Hollywood has been paying tribute to one of its most famous inhabitants - the massive sign which bears its name.
By David Willis
BBC Los Angeles correspondent
On Sunday it was 80 years to the day since the famous metal letters were first put in place on the hills above Los Angeles.
As befits an 80th birthday, there was a cake and balloons as well as speeches by local dignitaries.
A metaphor for a land of broken dreams
The Hollywood sign is now close to the heart of many in Tinseltown, although that wasn't always the case.
In 1978, it was in such a state of disrepair - termites having infested the wooden scaffolding that supports the fifteen metre high letters - that one of the O's had fallen off.
A few months later arsonists set fire to the letter L.

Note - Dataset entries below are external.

Computed values

compound & space group & theory & result \\
\hline
C$_{6}$H$_{6}$AsBrO$_{3}$ & No. 14 & r2SCAN+rVV10 & quadrupole coupling size (Br) 551 MHz; highest NQR line (Br) 276 MHz \\
V$_{2}$ZnCaO$_{6}$ & No. 2 & r2SCAN+U & quadrupole coupling size (Zn) 11.3 MHz; highest NQR line (Zn) 3.06 MHz \\
WZrCa$_{2}$O$_{6}$ & No. 14 & r2SCAN+U & quadrupole coupling size (Zr) 24.4 MHz; highest NQR line (Zr) 6.94 MHz; field gradient Vzz (W) -22.9 ×10²¹ V/m²; field gradient's asymmetry (W) 0.18 \\
AlPdTa & No. 107 & r²SCAN & quadrupole coupling size (Pd) 4.18 MHz; highest NQR line (Pd) 1.26 MHz; field gradient Vzz (Al) -0.92 ×10²¹ V/m²; field gradient's asymmetry (Al) 0.00; quadrupole coupling size (Al) 3.26 MHz; highest NQR line (Al) 0.977 MHz \\
Ag$_{2}$TiZr$_{2}$ & No. 65 & r²SCAN & quadrupole coupling size (Ti) 2.24 MHz; highest NQR line (Ti) 0.461 MHz; field gradient Vzz (Ag) 1.35 ×10²¹ V/m²; field gradient's asymmetry (Ag) 0.35 \\
BiLa$_{2}$As$_{3}$ & No. 44 & r2SCAN+rVV10 & quadrupole coupling size (Bi) 270 MHz; highest NQR line (Bi) 44.6 MHz \\
Li$_{5}$NBr$_{2}$ & No. 71 & r²SCAN & quadrupole coupling size (Br) 19.3 MHz; highest NQR line (Br) 9.81 MHz \\
PtIrCaGe$_{2}$ & No. 119 & r²SCAN & quadrupole coupling size (Ge) 15.9 MHz; highest NQR line (Ge) 2.62 MHz \\
UNaCs$_{2}$OF$_{5}$ & No. 107 & r2SCAN+U & quadrupole coupling size (Na) 0.106 MHz; highest NQR line (Na) 0.056 MHz; field gradient Vzz (O) -2.02 ×10²¹ V/m²; field gradient's asymmetry (O) 0.05; quadrupole coupling size (O) 1.25 MHz; highest NQR line (O) 0.375 MHz \\
HfZrSi2O8 & I-4m2 & r²SCAN & quadrupole coupling size (Zr) 23.8 MHz; highest NQR line (Zr) 7.15 MHz \\
CaTlCsCl$_{6}$ & No. 149 & r2SCAN+rVV10 & quadrupole coupling size (Cl) 24.3 MHz; highest NQR line (Cl) 12.3 MHz \\
AgTaHf$_{2}$ & No. 123 & r²SCAN & quadrupole coupling size (Ta) 956 MHz; highest NQR line (Ta) 205 MHz; field gradient Vzz (Ag) -5.28 ×10²¹ V/m²; field gradient's asymmetry (Ag) 0.00 \\
ZnRb$_{2}$CsF$_{6}$ & No. 14 & r²SCAN & quadrupole coupling size (Rb) 8.30 MHz; highest NQR line (Rb) 4.73 MHz; field gradient Vzz (Zn) -4.71 ×10²¹ V/m²; field gradient's asymmetry (Zn) 0.23; quadrupole coupling size (Zn) 13.9 MHz; highest NQR line (Zn) 4.13 MHz \\
C$_{32}$H$_{32}$N$_{2}$O$_{4}$Zn & No. 5 & r2SCAN+rVV10 & quadrupole coupling size (Zn) 16.8 MHz; highest NQR line (Zn) 4.55 MHz \\
BiSn$_{3}$Mg$_{4}$Ba$_{2}$ & No. 115 & r²SCAN & quadrupole coupling size (Bi) 544 MHz; highest NQR line (Bi) 90.7 MHz \\
Au3GeBi & Imma & r²SCAN & quadrupole coupling size (Bi) 37.3 MHz; highest NQR line (Bi) 6.19 MHz \\
Ga$_{3}$Sr & No. 194 & r²SCAN & quadrupole coupling size (Ga) 2.48 MHz; highest NQR line (Ga) 1.25 MHz \\
ScS$_{2}$H & No. 36 & r2SCAN+rVV10 & quadrupole coupling size (H) 0.144 MHz; highest NQR line (H) 0.109 MHz \\
TbKS$_{2}$ & No. 166 & r2SCAN+rVV10 & quadrupole coupling size (S) 0.039 MHz; highest NQR line (S) 0.019 MHz \\
Mg2Cu2Si & C2/c & r²SCAN & quadrupole coupling size (Cu) 24.2 MHz; highest NQR line (Cu) 12.7 MHz; field gradient Vzz (Si) -2.48 ×10²¹ V/m²; field gradient's asymmetry (Si) 0.16 \\
Ti$_{3}$CuNa$_{3}$S$_{8}$ & No. 166 & r²SCAN & quadrupole coupling size (Cu) 11.2 MHz; highest NQR line (Cu) 5.58 MHz; field gradient Vzz (Ti) 3.19 ×10²¹ V/m²; field gradient's asymmetry (Ti) 0.08; quadrupole coupling size (Ti) 19.1 MHz; highest NQR line (Ti) 4.08 MHz \\
Pt$_{6}$RuTa$_{2}$ & No. 12 & r²SCAN & quadrupole coupling size (Ru) 58.0 MHz; highest NQR line (Ru) 17.0 MHz \\
NH$_{4}$Al(CO$_{3}$)(OH)$_{2}$ & No. 62 & r2SCAN+rVV10 & quadrupole coupling size (Al) 2.04 MHz; highest NQR line (Al) 0.611 MHz; field gradient Vzz (C) 2.82 ×10²¹ V/m²; field gradient's asymmetry (C) 0.37 \\
InBr2F & Immm & r2SCAN+rVV10 & quadrupole coupling size (Br) 216 MHz; highest NQR line (Br) 110 MHz; field gradient Vzz (F) 14.3 ×10²¹ V/m²; field gradient's asymmetry (F) 0.01 \\
SnSc$_{3}$Na$_{3}$Se$_{8}$ & No. 166 & r2SCAN+rVV10 & quadrupole coupling size (Sc) 1.39 MHz; highest NQR line (Sc) 0.289 MHz; field gradient Vzz (Sn) -2.16 ×10²¹ V/m²; field gradient's asymmetry (Sn) 0.00 \\
CaMgSn5 & Cmmm & r²SCAN & quadrupole coupling size (Mg) 3.41 MHz; highest NQR line (Mg) 0.971 MHz \\
Ba2Pt3ZnSn4 & P-4m2 & r²SCAN & quadrupole coupling size (Zn) 6.33 MHz; highest NQR line (Zn) 1.90 MHz \\
C$_{12}$H$_{7}$Cl$_{4}$NO$_{2}$S & No. 2 & r2SCAN+rVV10 & quadrupole coupling size (S) 7.30 MHz; highest NQR line (S) 3.66 MHz \\
BiLiSeS & No. 160 & r²SCAN & quadrupole coupling size (S) 0.072 MHz; highest NQR line (S) 0.036 MHz \\
WMnLa$_{3}$O$_{6}$S$_{3}$ & No. 176 & r²SCAN & quadrupole coupling size (Mn) 6.71 MHz; highest NQR line (Mn) 2.01 MHz; field gradient Vzz (W) -48.4 ×10²¹ V/m²; field gradient's asymmetry (W) 0.00; field gradient Vzz (O) 3.76 ×10²¹ V/m²; field gradient's asymmetry (O) 0.85 \\
Mn$_{4}$NbSc & No. 160 & r²SCAN & quadrupole coupling size (Nb) 18.9 MHz; highest NQR line (Nb) 3.14 MHz \\
Sn$_{3}$Sc$_{4}$La$_{2}$O$_{2}$ & No. 139 & r²SCAN & quadrupole coupling size (Sc) 10.9 MHz; highest NQR line (Sc) 2.31 MHz; field gradient Vzz (O) -1.21 ×10²¹ V/m²; field gradient's asymmetry (O) 0.00; quadrupole coupling size (O) 0.749 MHz; highest NQR line (O) 0.225 MHz \\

The sign was saved by, of all people, Hugh Heffner - the founder of the Playboy empire - who launched a fundraising campaign to have it rebuilt.
It became part of the LA landscape in 1923 as a giant billboard erected to publicise a property development called Hollywoodland.
Then the final four letters were removed and the sign became one of the world's most famous landmarks - a symbol not only of glamour and glitz, but of the shattered dreams of many young starlets.
In 1932, after failing to find fame and fortune, an actress known as Peg Entwistle committed suicide by climbing to the top of the letter H and throwing herself off.